Optimizing Kernel Discrepancies via Subset Selection
Deyao Chen, François Clément, Carola Doerr, Nathan Kirk
TL;DR
This work extends subset selection from traditional $L_\infty$ discrepancy to kernel discrepancies, enabling efficient extraction of an $m$-point subset from a large pool of size $n$ for both uniform and nonuniform targets via $d^{\mathcal{H}}_{2,F}(P)$ and Kernel Stein Discrepancy (KSD). It introduces a swap-based, fast-update heuristic, leveraging a decomposition $d^{\mathcal{H}}_{2,F}(P)^2 = c + \sum_{i,j} V(i,j)$ and an auxiliary $B$-array to compute gains efficiently, with practical restart and initialization schemes to navigate local optima. The authors demonstrate, across $L_2$ star discrepancy and KSD objectives, that their kernel-based subset selection often matches or surpasses existing $L_\infty$-focused methods in higher dimensions and yields substantial improvements over Stein Points for nonuniform targets.

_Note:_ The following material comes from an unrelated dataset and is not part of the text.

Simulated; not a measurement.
{"material": "amorphous Si₆₄Na₂₇P₉ oxide", "nominal_atomic_percent": {"Na": 10.23, "O": 62.12, "P": 3.41, "Si": 24.24}, "how_its_cells_were_made": "The learned potential PET-MAD-S 1.6 cooled 6 melts of about 100 atoms (starting temperature 4000 to 4500 K) at 87 to 99 K/ps, with its pressure corrected to DFT's, to 45% of their starting temperature, and then to 300 K in a few ps. VASP, in r²SCAN+rVV10 without spin, then relaxed each glass's atoms and volume at 0 K. Springs kept the hot anions from pairing. So fast a quench leaves more disorder than a real glass has, and the composition may really crystallise or unmix.", "cell": "Number 1 of 6. One cell's values scatter about the glass's.", "atoms_in_the_cell": {"Na": 10, "O": 63, "P": 4, "Si": 24}, "structure": {"method": "A learned potential's quench, last relaxed in r²SCAN+rVV10 by our DFT code.", "cubic_cell_side_angstrom": 11.343, "positions_angstrom": {"Na": [[1.11, 2.22, 7.16], [3.44, 4.17, 2.6], [4.06, 6.75, 6.87], [4.27, 2.87, 5.24], [8.22, 10.46, 2.61], [8.52, 2.09, 3.8], [2.82, 4.21, 8.97], [9.6, 5.1, 5.66], [10.65, 7.82, 4.63], [2.93, 1.09, 9.71]], "O": [[5.27, 2.87, 3.12], [4.89, 9.01, 2.2], [1.43, 10.81, 2.17], [7.51, 3.03, 1.88], [3.24, 10.52, 5.42], [7.77, 8.78, 9.69], [10.62, 2.05, 3.03], [3.04, 10.56, 8.1], [1.49, 2.74, 2.6], [3.86, 6.67, 2.18], [1.8, 4.55, 6.97], [8.42, 6.91, 5.03], [1.15, 9.29, 4.36], [0.93, 0.58, 4.4], [3.48, 10.36, 0.41], [2.34, 8.33, 6.63], [0.85, 3.14, 5.14], [1.99, 8.45, 1.29], [0.94, 10.33, 10.98], [10.21, 8.71, 10.73], [6.81, 0.85, 2.76], [0.94, 2.07, 9.32], [10.94, 5.91, 0.01], [8.7, 4.53, 11.28], [5.29, 8.64, 6.96], [10.59, 4.12, 9.51], [8.28, 0.49, 5.57], [10.72, 4.41, 2.17], [6.05, 4.39, 0.25], [4.24, 2.92, 10.1], [9.72, 9.81, 6.47], [4.68, 8.04, 11.03], [5.22, 11.2, 6.89], [5.54, 1.88, 0.81], [3.22, 1.57, 6.73], [5.64, 10.07, 9.05], [7.77, 0.06, 10.03], [6.95, 2.54, 10.04], [3.11, 8.35, 9.14], [9.58, 1.83, 10.06], [7.35, 10.09, 7.34], [10.12, 6.9, 2.3], [0.47, 5.65, 5.07], [8.08, 1.65, 7.9], [0.0, 2.65, 0.33], [0.89, 10.3, 7.07], [7.47, 9.42, 4.85], [10.46, 10.63, 8.96], [7.72, 5.6, 2.11], [2.84, 4.67, 4.69], [7.88, 8.18, 2.76], [8.27, 7.36, 0.39], [9.24, 6.49, 9.5], [10.32, 10.27, 3.32], [3.44, 8.12, 4.3], [4.39, 6.21, 9.18], [10.44, 0.96, 6.95], [9.09, 2.99, 5.77], [5.86, 7.33, 4.05], [1.38, 6.01, 1.88], [2.75, 6.56, 11.02], [6.21, 10.04, 0.21], [0.79, 8.67, 8.94]], "P": [[5.81, 9.9, 7.49], [1.54, 4.66, 5.48], [6.2, 2.09, 2.22], [3.76, 7.28, 9.98]], "Si": [[11.27, 9.61, 9.92], [11.14, 5.85, 1.6], [7.41, 7.86, 4.32], [0.69, 2.09, 3.94], [4.79, 9.4, 0.63], [9.84, 5.23, 10.37], [8.24, 10.27, 5.98], [8.98, 1.65, 6.55], [0.01, 2.96, 1.87], [2.53, 6.95, 1.26], [2.52, 9.1, 5.19], [8.9, 7.85, 10.35], [10.74, 10.75, 7.35], [8.52, 6.99, 1.92], [1.93, 10.02, 0.88], [3.56, 0.06, 6.76], [6.9, 10.08, 10.08], [0.49, 10.56, 3.53], [4.56, 7.78, 3.21], [2.0, 9.25, 7.97], [8.1, 1.55, 9.5], [11.01, 2.59, 10.06], [7.48, 4.43, 1.01], [5.59, 2.96, 10.85]]}}, "density": {"method": "The volume that VASP's r²SCAN+rVV10 gave after the learned potential's quench.", "known_error": "It was 4% from the measured density (root mean square) in 45 oxide glasses and dense films.", "g_per_cm3": 2.32}, "thermal_conductivity": {"method": "Calculated by the harmonic theory of Allen and Feldman, in r²SCAN+rVV10 without spin, by our plane-wave PAW DFT code. That relaxed the cell's atoms again at its volume, to 0.003 eV/Å, and found its force constants by perturbation theory, at 500 eV and Γ. They were interpolated to 4×4×4 wavevectors, with the long-ranged forces of the Born charges. A mode's diffusivity sums its couplings to the others by the heat flux, and we gave that sum's delta function a Gaussian's standard deviation of 1.4 meV, which is four spacings of the lower half of the modes. The modes have Bose–Einstein statistics, and the structure is frozen at every temperature. Anharmonicity, the long free paths of sound waves, any electrons' heat and a film's interfaces are left out.", "known_error": "It usually reads low, and it failed its check on films. For about 55 bulk oxide glasses at room temperature, it gave a median 0.8 of the measured value, and 0.65 to 1.1 for eight in ten. About a quarter of those were measured as diffusivities, which we multiplied by our own heat capacities. For 19 oxide and nitride films the median was 0.8 too, but that range was 0.5 to 1.6, and it predicted the changes between one laboratory's films no better than assuming none. In–Zn and In–Ga–Zn oxides read 0.45 to 0.75, and no oxide of Hf or Zr could be checked. Other temperatures are nearly unchecked, and the cold values can be much lower still, as Si₃N₄'s was at 100 K.", "at_300_k_w_per_m_k": 0.695, "along_x_y_and_z_at_300_k_w_per_m_k": [0.766, 0.575, 0.745], "by_temperature_w_per_m_k": {"100 K": 0.385, "150 K": 0.508, "200 K": 0.591, "250 K": 0.65, "300 K": 0.695, "400 K": 0.758, "500 K": 0.798, "600 K": 0.825}}, "dielectric_response": {"method": "Perturbation theory in r²SCAN+rVV10 by our DFT code, on a shifted 2×2×2 mesh, with the ions' part from the harmonic modes at Γ. One soft mode can dominate that part in a cell.", "known_error": "These weren't themselves checked against measurements. In 356 oxide cells both constants were a median 2% above those of a method in VASP, whose static constant erred by about 25% against measured oxides. That one was 1.6 to 1.8 times too high for five of nine films with much La or Zr, and only 0.4 to 0.6 of the four highest measured constants, those of Nb₂O₅, SrTa₂O₆, LaLuO₃ and a bismuth borate.", "electronic_dielectric_constant": 2.18, "static_dielectric_constant": 5.18, "mean_born_charges_e": {"Na": 1.1, "O": -1.56, "P": 3.18, "Si": 3.1}}, "run_times": ["r²SCAN+rVV10 relaxation, perturbation theory with a field and Allen–Feldman sums in our DFT code (101 atoms): 396 s on 16 vCPUs (AMD EPYC)."]}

The approach enables scalable, non-gradient optimization of discrepancy-based objectives and suggests practical applications such as MCMC thinning, while highlighting paths for exact formulations and addressing known KSD pathologies. Overall, the work advances principled, kernel-based design of low-discrepancy samples suitable for both classical QMC and density-targeted sampling tasks with broad practical impact.
Abstract
Kernel discrepancies are a powerful tool for analyzing worst-case errors in quasi-Monte Carlo (QMC) methods. Building on recent advances in optimizing such discrepancy measures, we extend the subset selection problem to the setting of kernel discrepancies, selecting an m-element subset from a large population of size $n \gg m$. We introduce a novel subset selection algorithm applicable to general kernel discrepancies to efficiently generate low-discrepancy samples from both the uniform distribution on the unit hypercube, the traditional setting of classical QMC, and from more general distributions $F$ with known density functions by employing the kernel Stein discrepancy. We also explore the relationship between the classical $L_2$ star discrepancy and its $L_\infty$ counterpart.